Skip to content

NStepReplayStorage

source

NStepReplayStorage(
   observation_space: gym.Space, action_space: gym.Space, device: str = 'cpu',
   storage_size: int = 1000000, num_envs: int = 1, batch_size: int = 256,
   num_workers: int = 4, pin_memory: bool = True, n_step: int = 3, discount: float = 0.99,
   fetch_every: int = 1000, save_snapshot: bool = False
)


N-step replay storage.

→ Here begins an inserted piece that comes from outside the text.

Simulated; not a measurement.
{"series": "Cu(hfac)2* (hfac is hexafluoroacetylacetonate, C5HO2F6), on the clean faces of conductors", "what_changes": "the face", "about": "These values are gathered from the members' own records, and the series may have further members that aren't given here. A pair of members is compared in the methods that have both. The methods disagree on it if two put it in opposite orders, each by more than any stated margin, and it's otherwise too close to tell if one is within that margin. Signs are counted likewise. A percentage is null where the mean size is within the margin. Agreement between methods doesn't show that they're right.", "quantities": [{"quantity": "the energy of Cu(hfac)2(g) → Cu(hfac)2*, in eV", "methods_and_checks": ["Plane-wave PAW DFT. rev-vdW-DF2 made the structures and vibrations, from starts that learned potentials proposed, and r²SCAN+rVV10, optB88-vdW and RPBE are single points on those structures. optB88-vdW is close kin to rev-vdW-DF2, so their agreement shows little, and RPBE has no dispersion, so it binds large fragments too weakly. A star marks what is adsorbed. Each fragment is alone in its cell on a clean face, where a film that grows is crowded and rough. Energies are electronic, with no zero-point energy unless they say so. Against 9 binding energies of H, O and small molecules on Ru, Rh and Ir, derived from measurements, the mean absolute error was 0.33 eV (29% of the mean size) in rev-vdW-DF2, 0.49 (43%) in r²SCAN+rVV10, 0.33 (29%) in optB88-vdW and 0.29 (25%) in RPBE. In rev-vdW-DF2, all of them were too strong. RPBE's error is mostly that of NH₃ and two alkanes, which it binds too weakly or not at all. In rev-vdW-DF2, 7 differences between them of over 0.2 eV (0.61 on average) were 25% off, and 100% had the right sign. So rev-vdW-DF2 missed our pass mark (0.2 eV and 25%, with differences under 50% off and 85% right in sign). Trends between faces are barely tested. No measured case had a halogen, a precursor or a large ligand, or was on Mo or a compound. In all 26 whole reactions that were checked against tabulated enthalpies (of metal halides, carbonyls and RuO₄), all four methods put the way from the gaseous precursor to the film too far uphill, by a mean 1.6 to 1.9 eV a molecule (47% to 57% of the mean size). Their spread doesn't show this error, and how it's shared among the steps is unknown."], "members": [{"member": "Cu(111)", "rev-vdW-DF2": -1.65, "r²SCAN+rVV10": -2.08, "optB88-vdW": -2.04, "RPBE": 0.42}, {"member": "θ-CuAl₂(001)", "rev-vdW-DF2": -6.16, "r²SCAN+rVV10": -6.5, "optB88-vdW": -6.59, "RPBE": -3.28}], "agreement": {"margin": 0.05, "all methods but RPBE": {"on_each_member's_sign": {"agree": 2, "disagree": 0}, "on_each_pair's_order": {"agree": 1, "disagree": 0}}, "all methods": {"on_each_member's_sign": {"agree": 1, "disagree": 1}, "on_each_pair's_order": {"agree": 1, "disagree": 0}}, "r²SCAN+rVV10 against rev-vdW-DF2": {"on_each_member's_sign": {"agree": 2, "disagree": 0}, "on_each_pair's_order": {"agree": 1, "disagree": 0}, "mean_difference": -0.385, "mean_absolute_difference_as_percent_of_the_mean_size": 9.9, "mean_absolute_difference_in_changes_between_members_as_percent_of_their_mean_size": 2.0}, "optB88-vdW against rev-vdW-DF2": {"on_each_member's_sign": {"agree": 2, "disagree": 0}, "on_each_pair's_order": {"agree": 1, "disagree": 0}, "mean_difference": -0.41, "mean_absolute_difference_as_percent_of_the_mean_size": 10.5, "mean_absolute_difference_in_changes_between_members_as_percent_of_their_mean_size": 0.9}, "RPBE against rev-vdW-DF2": {"on_each_member's_sign": {"agree": 1, "disagree": 1}, "on_each_pair's_order": {"agree": 1, "disagree": 0}, "mean_difference": 2.48, "mean_absolute_difference_as_percent_of_the_mean_size": 63.4, "mean_absolute_difference_in_changes_between_members_as_percent_of_their_mean_size": 18.0}}}]}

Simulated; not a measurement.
{"formula": "Ti5PdZn4", "space_group": "Pmmm", "property": "magnetic moments under pressure", "method": {"name": "r²SCAN, from cells of slightly less and more volume with the shape and atoms relaxed, at 0 K", "program": "dft", "known_error": "In our tests of r²SCAN on three strongly magnetic metals, the net moment's fall with pressure was within 12% of the measured one in two of them, but three times too small in YFe₂, and in 29 crystals whose d ln m/d ln V was 1 or more, another meta-GGA found no magnetic order in half, and typically differed by a factor of two in the rest."}, "notes": ["The remaining notes are on the crystal's structure and ground state.", "r²SCAN can give a metal moments that are too large, or that the real one lacks, and can choose the wrong order."], "caution": "The crystal's structure or ground state is in some doubt; see the notes after the results.", "structure": {"cell": {"a": 2.811, "b": 3.889, "c": 14.074}, "sites": [["Ti", "1a", 0, 0, 0], ["Ti", "2q", 0, 0, 0.2005], ["Ti", "2q", 0, 0, 0.3992], ["Pd", "1h", 0.5, 0.5, 0.5], ["Zn", "2t", 0.5, 0.5, 0.0996], ["Zn", "2t", 0.5, 0.5, 0.2999]], "relaxed_in": "r²SCAN", "starting_structure": "a calculated one from the Alexandria database"}, "values": {"log_moment_slope_with_log_volume": 1.0, "hydrostatic_bulk_modulus_GPa": 122}, "ground_state": {"method": "r²SCAN", "program": "dft", "energy_above_hull_meV_per_atom": 16, "magnetic_order": "antiferromagnetic", "kind_of_order_is_decided_in_this_method": false}, "notes_on_the_results": {"notes": ["With 2% less and more volume (steps of 0.02 in ln V), and the shape and atoms relaxed, in the same magnetic order, the pressure changes by +2.56 and −2.34 GPa, which is a bulk modulus of 122 GPa. Each 1% of volume changes a by 0.36%, b by 0.29% and c by 0.36%.", "The integral of the spin density's size, which is 0.48 μB per atom, changes by −1.96% when squeezed and by +2.04% when stretched, so d ln m/d ln V is 1.00.", "The remaining notes are on the crystal's structure and ground state.", "The crystal's relaxation began in space group P4/mmm with 10 atoms in the primitive cell, and didn't keep that symmetry.", "The magnetic order is undecided, since the lowest states are too close to rank with confidence.", "Against the structure on which the magnetic orders were first compared, the lowest one's relaxation strains the crystal by up to 18.8%."]}, "run_times": {"this_property": ["r²SCAN relaxation in a fixed cell, 8 runs (20 atoms, 280 k-points, spin-polarised): from 48 s to 1.7 min (both of those: 3 steps) on 16 vCPUs, summing to 9.2 min."]}}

Implemented based on: https://github.com/facebookresearch/drqv2/blob/main/replay_buffer.py

Args

  • observation_space (gym.Space) : Observation space.
  • action_space (gym.Space) : Action space.
  • device (str) : Device to convert replay data.
  • storage_size (int) : Max number of element in the storage.
  • num_envs (int) : The number of parallel environments.
  • batch_size (int) : Batch size of samples.
  • num_workers (int) : Subprocesses to use for data loading.
  • pin_memory (bool) : Pin memory or not.
  • nstep (int) : The number of transitions to consider when computing n-step returns
  • discount (float) : The discount factor for future rewards.
  • fetch_every (int) : Loading interval.
  • save_snapshot (bool) : Save loaded file or not.

Returns

N-step replay storage.

Methods:

.reset

source

.reset()


Reset the storage.

.add

source

.add(
   observations: th.Tensor, actions: th.Tensor, rewards: th.Tensor,
   terminateds: th.Tensor, truncateds: th.Tensor, infos: Dict[str, Any],
   next_observations: th.Tensor
)


Add sampled transitions into storage.

Args

  • observations (th.Tensor) : Observations.
  • actions (th.Tensor) : Actions.
  • rewards (th.Tensor) : Rewards.
  • terminateds (th.Tensor) : Termination flag.
  • truncateds (th.Tensor) : Truncation flag.
  • infos (Dict[str, Any]) : Additional information.
  • next_observations (th.Tensor) : Next observations.

Returns

None.

.replay_iter

source

.replay_iter()


Create iterable dataloader.

.sample

source

.sample()


Sample from the storage.

.update

source

.update(
   *args
)


Update the storage if necessary.